[Extract provided]
Skip to content



punchplatform-log-injector -c $PUNCHPLATFORM_CONF_DIR/resources/injector -n 100 -t 50

DESCRIPTION is a fully configurable log injector. You can use it to inject test messages into any message processing platform. To do that you define injection json configuration files containing the load characteristics, the log message format, and the destination input point.

The injector is capable of writing to sockets (udp, tcp), to Kafka, to Elasticsearch, to Clickhouse and to lumberjack endpoints.

The injector can also play a server role. You can use it to bench your networking plane, or to test a punchplatform. It can read from tcp, udp, lumberjack and Kafka.


  • -brokers <arg> :

    • the kafka broker where to read from.
  • -c <campaign.json> | -c <campaign1.json>,<campaign2.json> | -c <campaign directory> :

    • Run a single or several campaigns, or all campaigns found in the specified directory. If you run several campaigns, each will be run using a dedicated thread.
  • -check,--dump :

    • dump to stdout instead of injecting.
  • -cl | --lumberjack-client :

    • Starts running as a Lumberjack client. You must set the server host and port number using the host and port option. By default the lumberjack client will send 32 bytes strings. If you want to simulate real traffic you must define a configuration injection file.
  • -d | --delay <value_in_ms> :

    • overrides injection file throughput or inter message delay, in milliseconds. This can be used to inject very low traffic rates.
  • -earliest :

    • start consuming kafka message from the earliest.
  • -h,--help :

    • print this message.
  • -H,--host <arg> :

    • overrides injection file destination host.
  • -k | --kafka-consumer :

    • Starts running as Kafka consumer. You must set the topic and broker options.

[Task requirements]
1: According to the log injector documentation, what size of strings does the lumberjack client send by default?
2: Using the log injector documentation, explain why someone would define injection json configuration files.

[Given material]
(Phys. Rev. B 89, 195205), by our own code, with the static permittivity. Band edges are the perfect crystal's in the same functional, a hybrid's from a coarse mesh plus r²SCAN's change to a fine one, and they aren't shifted to the measured gap. As a check of the size, r²SCAN's lowest structures were relaxed again in the large cell. There is no spin–orbit coupling, dispersion term or vibrational energy. Each run's spin is collinear and fixed. Open shells with no net spin were tried only on dangling bonds in a covalent crystal, or where some moments had turned over by themselves. Holes on separate anions were mostly tried only with parallel spins, so their net spin is undecided.", "known_error": "Against 60 measured levels of pairs, most of them in Si and none a deep one in an oxide, this method's HSE06 missed by 0.09 eV on average and by at most 0.42, so close levels or spins may be in the wrong order, and 14 of the 60 came out metastable or at or beyond a band's edge. Against 18 measured binding energies HSE06 missed by 0.21 eV on average and by at most 0.74, nearly always binding too strongly. Other functionals' values weren't checked against measurements. Levels in wide-gap oxides and nitrides are probably less sure, since they move with the share of exact exchange. The large cell moved about 95% of r²SCAN's levels and bindings by 0.09 eV or less, though it tends to move a layered host's further. Searching 61 defects again, with three times the random moves, found a lower state in HSE06 for 5 of them, by 0.2 to 0.5 eV, and at 7 of 183 stable charges.", "definitions": "The two parts are nearest neighbours of their kinds of site, and an interstitial lies beside its partner or on an atom beside it. A binding energy is the separate parts' energy less the pair's, so it's positive where they attract. At a fixed charge the parts share it in the cheapest way that their counted states allow, which may leave a hole (h⁺) or an electron (e⁻) to the crystal. At a given Fermi level each has its own stable charge, and electrons come and go at that level. A neutral defect is the lowest of its neutral state and its charged ones with their carriers given to the crystal, at the band's edge or self-trapped. Each charge has the lowest sites, shape and spin that were found for it, so a level may join states on unlike sites. Levels are thermodynamic. Stable charges, structures and unlabelled values are HSE06's. A level at or just beyond an edge is of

[Set of answers]
1: 32 bytes.

2: They are defined in order to inject test messages into a message processing platform. The files contain the load characteristics, the log message format, and the destination input point.